Yes, THE CHARLIE'S ANGELS STORY has some pretty good -- if slightly schlocky -- impersonations, so you can almost believe while you're watching it that it's almost them. And the narrative doesn't wander too far from what is "known" about the stars and the things that happened.
But the DYNASTY: THE MAKING OF A GUILTY PLEASURE overtly had nothing to do with the actors who were being portrayed. John Forsythe was presented as a bombastic fool with whom even Blake Carrington couldn't compete (the way Joan likes to falsely portray him), Linda Evans is presented as a slightly-rednecky cookie-baking ditz, while Joan Collins herself is played as a higher-class breed of actress than she actually is.
Only the portrait of Esther Shapiro as a grasping, hustling operator quite works (the Shapiros' rustic cottage is the secret star of the show, much as is Harry Hamlin's house in MAKING LOVE).

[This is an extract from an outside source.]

0.375, 0.3171], ["Sb", 0.625, 0.625, 0.3171], ["Sb", 0.875, 0.875, 0.3171], ["In", 0.0, 0.0, 0.2718], ["In", 0.25, 0.25, 0.2718], ["In", 0.0, 0.5, 0.2718], ["In", 0.25, 0.75, 0.2718], ["In", 0.5, 0.0, 0.2718], ["In", 0.75, 0.25, 0.2718], ["In", 0.5, 0.5, 0.2718], ["In", 0.75, 0.75, 0.2718], ["Sb", 0.125, 0.375, 0.2265], ["Sb", 0.375, 0.125, 0.2265], ["Sb", 0.125, 0.875, 0.2265], ["Sb", 0.375, 0.625, 0.2265], ["Sb", 0.625, 0.375, 0.2265], ["Sb", 0.875, 0.125, 0.2265], ["Sb", 0.625, 0.875, 0.2265], ["Sb", 0.875, 0.625, 0.2265], ["In", 0.0, 0.25, 0.1812], ["In", 0.25, 0.0, 0.1812], ["In", 0.0, 0.75, 0.1812], ["In", 0.25, 0.5, 0.1812], ["In", 0.5, 0.25, 0.1812], ["In", 0.75, 0.0, 0.1812], ["In", 0.5, 0.75, 0.1812], ["In", 0.75, 0.5, 0.1812], ["Sb", 0.125, 0.125, 0.1359], ["Sb", 0.375, 0.375, 0.1359], ["Sb", 0.125, 0.625, 0.1359], ["Sb", 0.375, 0.875, 0.1359], ["Sb", 0.625, 0.125, 0.1359], ["Sb", 0.875, 0.375, 0.1359], ["Sb", 0.625, 0.625, 0.1359], ["Sb", 0.875, 0.875, 0.1359], ["In", 0.0066, 0.9982, 0.0916], ["In", 0.2489, 0.2522, 0.0901], ["In", 0.0043, 0.4954, 0.09], ["In", 0.2534, 0.7471, 0.0897], ["In", 0.5038, 0.993, 0.0901], ["In", 0.7535, 0.2434, 0.0922], ["In", 0.4985, 0.4965, 0.0893], ["In", 0.74, 0.7564, 0.0927], ["Sb", 0.1318, 0.3793, 0.0426], ["Sb", 0.3698, 0.1133, 0.0472], ["Sb", 0.1408, 0.8859, 0.0457], ["Sb", 0.3704, 0.6151, 0.0414], ["Sb", 0.6259, 0.362, 0.0453], ["Sb", 0.8739, 0.1156, 0.0481], ["Sb", 0.6168, 0.8594, 0.0419], ["Sb", 0.8563, 0.6172, 0.0526], ["In", 0.9798, 0.2624, 0.0074], ["In", 0.2687, 0.996, 0.9929], ["In", 0.9866, 0.7592, 0.0222], ["In", 0.2186, 0.5339, 0.9923], ["In", 0.495, 0.2356, 0.0045], ["In", 0.7678, 0.9709, 0.0052], ["In", 0.5221, 0.704, 0.9966], ["In", 0.7501, 0.4893, 0.0029], ["Si", 0.8049, 0.7382, 0.8778], ["O", 0.0576, 0.8838, 0.7396], ["O", 0.0985, 0.4652, 0.6416], ["Si", 0.4077, 0.0901, 0.5122], ["O", 0.4195, 0.3826, 0.8191], ["Si", 0.7315, 0.8956, 0.5254], ["O", 0.6779, 0.1305, 0.6282], ["O", 0.9362, 0.5831, 0.7114], ["O", 0.8458, 0.4331, 0.5028], ["Si", 0.5963, 0.4979, 0.5282], ["Si", 0.9343, 0.2183, 0.676], ["O", 0.1626, 0.5988, 0.9435], ["O", 0.9582, 0.5604, 0.9462], ["O", 0.5619, 0.3418, 0.7694], ["O", 0.3573, 0.9794, 0.6757], ["Si", 0.1156, 0.5034, 0.7962], ["O", 0.2119, 0.556, 0.7769], ["O", 0.7108, 0.5198, 0.6297], ["O", 0.5509, 0.912, 0.9188], ["O", 0.0705, 0.8776, 0.8773], ["O", 0.2707, 0.4018, 0.9477], ["Si", 0.5697, 0.0984, 0.6458], ["O", 0.5339, 0.8582, 0.8442], ["O", 0.7884, 0.1052, 0.9059], ["Si", 0.3899, 0.3648, 0.9348], ["O", 0.4066, 0.318, 0.7047], ["Si", 0.5834, 0.5092, 0.9404], ["O", 0.2679, 0.6539, 0.6459], ["O", 0.9515, 0.9357, 0.9336], ["Si", 0.9595, 0.8396, 0.7639], ["O", 0.4561, 0.7501, 0.9497], ["O", 0.2894, 0.5214, 0.5211], ["O", 0.0066, 0.8517, 0.8053], ["O", 0.6392, 0.7848, 0.7882], ["O", 0.6133, 0.5723, 0.9785], ["O", 0.8653, 0.8464, 0.9888], ["O", 0.682, 0.4297, 0.9376], ["Si", 0.4937, 0.9262, 0.878], ["O", 0.4544, 0.6423, 0.6703], ["O", 0.8156, 0.9747, 0.697], ["Si", 0.6998, 0.4357, 0.5982], ["Si", 0.7646, 0.2159, 0.6198], ["O", 0.0557, 0.4217, 0.7129], ["O", 0.2525, 0.7549, 0.5713], ["Mg", 0.5717, 0.3768, 0.8214], ["Si", 0.9079, 0.8272, 0.9467], ["O", 0.0553, 0.5209, 0.5043], ["Si", 0.8012, 0.6021, 0.6393], ["O", 0.4406, 0.9822, 0.4936], ["O", 0.9881, 0.302, 0.5149], ["O", 0.3818, 0.3636, 0.5534], ["O", 0.8977, 0.4064, 0.9905], ["O", 0.9909, 0.9139, 0.6636], ["O", 0.0332, 0.0109, 0.6049], ["O", 0.2619, 0.9247, 0.7343], ["Mg", 0.3822, 0.6208, 0.5452], ["O", 0.8438, 0.1823, 0.5891], ["O", 0.9154, 0.7502, 0.8585], ["O", 0.8552, 0.9111, 0.7626], ["O", 0.2022, 0.7469, 0.7567], ["Si", 0.8202, 0.8099, 0.5991], ["O", 0.1936, 0.3305, 0.5176], ["O", 0.8868, 0.3154, 0.4526], ["O", 0.3584, 0.9311, 0.5791], ["O", 0.7379, 0.2573, 0.7482], ["O", 0.1625, 0.0247, 0.6611], ["O", 0.9014, 0.2838, 0.7893], ["O", 0.6742, 0.013, 0.7493], ["Si", 0.1689, 0.7838, 0.5402], ["O", 0.0058, 0.7497, 0.9541], ["O", 0.1758, 0.6055, 0.7066], ["O", 0.1138, 0.8869, 0.5555], ["O", 0.5074, 0.0307, 0.6159], ["Si", 0.4004, 0.039, 0.5936], ["O", 0.5817, 0.5807, 0.9054], ["Si", 0.0112, 0.9203, 0.5748], ["O", 0.3634, 0.3617, 0.4834], ["Si", 0.3695, 0.8085, 0.5765], ["Si", 0.0241, 0.5926, 0.5384], ["Si", 0.9282, 0.9678, 0.5026], ["O", 0.5953, 0.461, 0.5723], ["Si", 0.5679, 0.1426, 0.8697], ["O", 0.7551, 0.6612, 0.7461], ["Si", 0.0926, 0.4059, 0.85], ["O", 0.0662, 0.3936, 0.9502], ["O", 0.7489, 0.2898, 0.8809], ["O", 0.498, 0.1672, 0.4953], ["Si", 0.2794, 0.066, 0.6614], ["O", 0.1537, 0.058, 0.9652], ["O", 0.8837, 0.1685, 0.8455], ["O", 0.9453, 0.9937, 0.5463], ["O", 0.8756, 0.0713, 0.4861], ["Si", 0.6189, 0.2729, 0.739], ["Si", 0.7603, 0.9339, 0.7346], ["Si", 0.1697, 0.8411, 0.7296], ["O", 0.9945, 0.1852, 0.9597], ["O", 0.5004, 0.5662, 0.5155], ["O", 0.5798, 0.3966, 0.5029], ["O", 0.7617, 0.6227, 0.8777], ["O", 0.9223, 0.2221, 0.7203], ["Si", 0.0307, 0.5568, 0.6241], ["Si", 0.7033, 0.1375, 0.9366], ["O", 0.3812, 0.3462, 0.8914], ["O", 0.0565, 0.0802, 0.9018], ["O", 0.0123, 0.5066, 0.7734], ["O", 0.0817, 0.5273, 0.8394], ["O", 0.9399, 0.826, 0.5862], ["Si", 0.3859, 0.6584, 0.6329], ["Mg", 0.4809, 0.2946, 0.5194], ["O", 0.4023, 0.5784, 0.5992], ["Si", 0.1667, 0.3534, 0.9273], ["Si", 0.8728, 0.8873, 0.673], ["O", 0.7481, 0.8576, 0.5668], ["O", 0.0492, 0.5512, 0.5796], ["O", 0.7142, 0.0217, 0.5232], ["O", 0.4965, 0.044, 0.8646], ["O", 0.589, 0.0353, 0.6837], ["Si", 0.0535, 0.6338, 0.9588], ["O", 0.171, 0.7957, 0.6872], ["O", 0.8066, 0.8785, 0.6353], ["Si", 0.1008, 0.244, 0.517], ["O", 0.0689, 0.1822, 0.8104], ["O", 0.385, 0.8847, 0.8956], ["O", 0.7229, 0.8083, 0.856], ["Si", 0.0933, 0.1373, 0.9398], ["Mg", 0.2001, 0.237, 0.7988], ["O", 0.8653, 0.4102, 0.7361], ["O", 0.6906, 0.1253, 0.4611], ["Si", 0.2889, 0.2727, 0.7074], ["Si", 0.8563, 0.6786, 0.7182], ["O", 0.4166, 0.2656, 0.9587], ["O", 0.5554, 0.6837, 0.7324], ["O", 0.3612, 0.6293, 0.7358], ["O", 0.5911, 0.6629, 0.8413], ["O", 0.9308, 0.7242, 0.7557], ["Si", 0.2393, 0.6349, 0.7438], ["O", 0.6973, 0.3185, 0.6094], ["O", 0.8251, 0.2435, 0.658], ["O", 0.465, 0.9849, 0.7378], ["O", 0.797, 0.4523, 0.5706], ["O", 0.7412, 0.2512, 0.9515], ["O", 0.411, 0.8082, 0.7089], ["Si", 0.5009, 0.3108, 0.6729], ["O", 0.9158, 0.9579, 0.8617], ["Si", 0.099, 0.3818, 0.6742], ["Si", 0.3917, 0.2967, 0.8496], ["Mg", 0.4426, 0.4379, 0.5967], ["Si", 0.9682, 0.2365, 0.8229], ["O", 0.0774, 0.7026, 0.5347], ["O", 0.2237, 0.804, 0.5016], ["O", 0.6481, 0.4678, 0.8498], ["O", 0.113, 0.1918, 0.4747], ["Si", 0.5701, 0.047, 0.7278], ["O", 0.3034, 0.2249, 0.8366], ["O", 0.4195, 0.1069, 0.5568], ["Si", 0.4474, 0.6906, 0.7115], ["O", 0.0929, 0.1715, 0.5511], ["O", 0.9105, 0.545, 0.6321], ["Si", 0.6477, 0.578, 0.8665], ["O", 0.4315, 0.7589, 0.544], ["O", 0.8218, 0.777, 0.9208], ["O", 0.4985, 0.1955, 0.656], ["O", 0.7831, 0.6423, 0.6795], ["Si", 0.7801, 0.172, 0.8677], ["Mg", 0.4105, 0.3409, 0.7662], ["Si", 0.9771, 0.8534, 0.8474], ["O", 0.6907, 0.8358, 0.7228], ["Si", 0.4411, 0.8665, 0.9365], ["O", 0.3145, 0.0933, 0.6197], ["O", 0.1627, 0.3952, 0.886], ["Si", 0.7619, 0.1131, 0.4975], ["O", 0.0237, 0.292, 0.6605], ["Si", 0.7605, 0.3416, 0.921], ["O", 0.5962, 0.1555, 0.9138], ["O", 0.4732, 0.4532, 0.9461], ["Si", 0.6218, 0.7791, 0.8318], ["O", 0.7894, 0.2305, 0.5107], ["O", 0.6878, 0.0641, 0.971], ["O", 0.2755, 0.2767, 0.7519], ["O", 0.2825, 0.16, 0.69], ["O", 0.5555, 0.165, 0.7398], ["O", 0.6587, 0.827, 0.5002], ["O", 0.8729, 0.3929, 0.9206], ["O", 0.6759, 0.1343, 0.8471], ["Si", 0.8765, 0.313, 0.4974], ["O", 0.7024, 0.5603, 0.5206], ["Si", 0.2978, 0.4012, 0.5225], ["O", 0.0717, 0.6609, 0.6439], ["O", 0.5103, 0.243, 0.8533], ["O", 0.6038, 0.3211, 0.698], ["O", 0.4872, 0.3919, 0.6419], ["O", 0.1709, 0.2318, 0.9291], ["O", 0.9752, 0.1087, 0.6625], ["O", 0.7957, 0.692, 0.6069], ["O", 0.0722, 0.6263, 0.0037], ["O", 0.4066, 0.7726, 0.6176], ["Mg", 0.9732, 0.1345, 0.5765], ["Si", 0.6593, 0.7367, 0.7473], ["Si", 0.1699, 0.6803, 0.6703], ["Si", 0.0018, 0.973, 0.8944], ["Si", 0.0452, 0.0155, 0.6504], ["Si", 0.3754, 0.9241, 0.7152], ["O", 0.2138, 0.343, 0.6826], ["O", 0.8419, 0.8773, 0.5012], ["O", 0.3923, 0.9326, 0.9696], ["O", 0.9946, 0.3334, 0.8516], ["O", 0.8977, 0.6061, 0.5353], ["Si", 0.9648, 0.4829, 0.7331], ["O", 0.1517, 0.3849, 0.8093], ["Si", 0.8133, 0.5175, 0.5338], ["O", 0.299, 0.1345, 0.4996], ["Si", 0.8558, 0.2921, 0.7486], ["Si", 0.9497, 0.4381, 0.9508], ["O", 0.8854, 0.7861, 0.6961], ["O", 0.0264, 0.9441, 0.4795]]}, "definitions": "The barrier for holes is the channel's valence edge less the insulator's, and that for electrons is the insulator's conduction edge less the channel's. By our own rule, the glass's valence edge passes over one filled level for every 20 anions, which in oxides usually puts it 0.2 to 0.7 eV under the highest, and with nitrogen can put it further. Its conduction edge passes over up to as many empty levels that are spread over fewer than ten atoms.", "notes_on_the_results": {"caveats": ["The channel has next to no gap in this calculation, and any that the real one has would lower the barrier for electrons."]}, "run_times": ["r²SCAN and HSE06 on the channel's crystal in our DFT code (8 atoms): 59 s on 16 vCPUs (AMD EPYC).", "melt, quench and vibrations of the glass with PET-MAD, 6 runs (116 atoms): 1,085 to 1,237 s each on 4 vCPUs (Intel Xeon).", "r²SCAN relaxation of the glass in our DFT code, 6 runs (116 atoms): 180 to 485 s each on 16 vCPUs (AMD EPYC, Intel Xeon).", "levels of the glass in our DFT code, once with HSE06 and twice with dielectric-dependent PBE0, 6 runs (116 atoms): 208 to 313 s each on 16 vCPUs (AMD EPYC).", "melt and quench of the insulator on the channel with PET-MAD, 10 runs (303 atoms): 1,390 to 2,011 s each on 16 vCPUs (AMD EPYC).", "r²SCAN relaxation of the stack in our DFT code, 10 runs (303 atoms): 459 to 1,261 s each on 16 vCPUs (AMD EPYC, Intel Xeon)."]}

And Aaron Spelling's fey Hollywood player is similar in both movies albeit a bit inferior in THE GUILTY PLEASURE program.
What was weird(est) about the DYNASTY one was that it aired on the same network, ABC, which broadcast the actual show in the '80s -- something not considered industry protocol at the time in 2005. The lead cast publicly came out against the film, with Joan calling the ABC brass "lowlifes."